So, I’ve learned a lot of Spanish while I’ve been here.
I now know that if I’m at a restaurant, I can ask for “yellow” and get ice (“hielo”). But, if I say the name of a Lone Star city, Amarillo, I’m now talkign about the color. So, I have to be clear to not ask for “yellow ice!”
Just like adding an “o” to the end of each of my English words isn’t working.

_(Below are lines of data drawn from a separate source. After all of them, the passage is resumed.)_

Estimates, from a fitted model

# ML-estimated elastic constant C12 [GPa]; ML-estimated thermal conductivity [W/(m K)]
TiMn intermetallic is 73 23.3
Fe2.808Cu0.117Ca0.081Mg0.069La1.9Si3O12 is 89 2.34
TbAlFe<sub>2</sub> intermetallic is 74 8.2
erbium zirconium manganese fluoride ErZrMnF<sub>9</sub> is 53 1.42
Sn<sub>2</sub>AgIF<sub>8</sub> is 23.1 1.05
Sb7W3 is 87 6.4
Fe<sub>4</sub>Bi intermetallic is 85 13.1
Mn<sub>0.92</sub>Ag<sub>0.08</sub> intermetallic is 65 11.7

Estimates from a network trained on simulations for materials that may not exist (not calculations)

According to ML-HSE06 + SOC, the In0.3125Ga0.6875As0.25Sb0.75/AlAsSb (Sb fraction 0.9375) interface, strained to InAs (001) (remark: this method failed a lab check) has an Ec(AlAs0.0625Sb0.9375) - Ec(In0.3125Ga0.6875As0.25Sb0.75) of 0.76 eV. According to ML-HSE06 + SOC, Zn0.875Cd0.125Se/Zn0.75Cd0.1875Mg0.0625Se on MgS0.6875Se0.3125(110) (remark: this method failed a lab check) has an Ec(Zn0.75Cd0.1875Mg0.0625Se) - Ec(Zn0.875Cd0.125Se) of 0.00 eV. At the ML-HSE06 + SOC level, GaAs/Al0.75Ga0.25As0.75Sb0.25 on In0.25Ga0.75As(001) (remark: this method failed a lab check) shows an Ec(Al0.75Ga0.25As0.75Sb0.25) - Ec(GaAs) of 0.44 eV. At the ML-HSE06 + SOC level, the InGaAs (In fraction 0.1875)/GaAsP (P fraction 0.3125) interface, strained to GaAs (001) (remark: this method failed a lab check) shows an Ec(GaAs0.6875P0.3125) - Ec(In0.1875Ga0.8125As) of 0.36 eV.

If I ask for more “salado” after finishing my greens, I’ll get the salt shaker and not any more crispy lettuce!
And, no matter how much I try to adapt to life in my new big city, I’ll never be able to live in an “apartado” here … because that’s a post office box!

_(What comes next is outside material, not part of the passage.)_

- Al₃Zn (space group Fm3̄m): ML-r2SCAN meta-GGA predicted E_gap 0.00 eV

And it’s not just because I’m a gringo that they don’t permit me to eat in the local “cafetera”…it’s because that’s the coffeemaker.
Instead, they will probably insist that I eat inside their family’s “soda” which is OK because it’s a road-side stand serving our favorite delicious dish — “casados” or “married peoples” in English.
So, when someone looks at my tired face and bloodshot eyes and sypathetically asks if I am “casado,” I have to remember to not answer regrettably “sí” because that means married…it’s “caNsado” that’s “tired!” And then I should probably go take a nap anyway!
Speaking of marriage, it’s not actually as embarrassing as I think it is to ask a hotel for a “cama matrimonial” (“marriage bed”) … that just means “double bed.”
After arriving in Costa Rica, we discovered that we’d named our dog the name of the national utility company — “Izze” sounded exactly like “ICE.” It’s like finding out the neighbors think you’ve named your dog “AT&T.”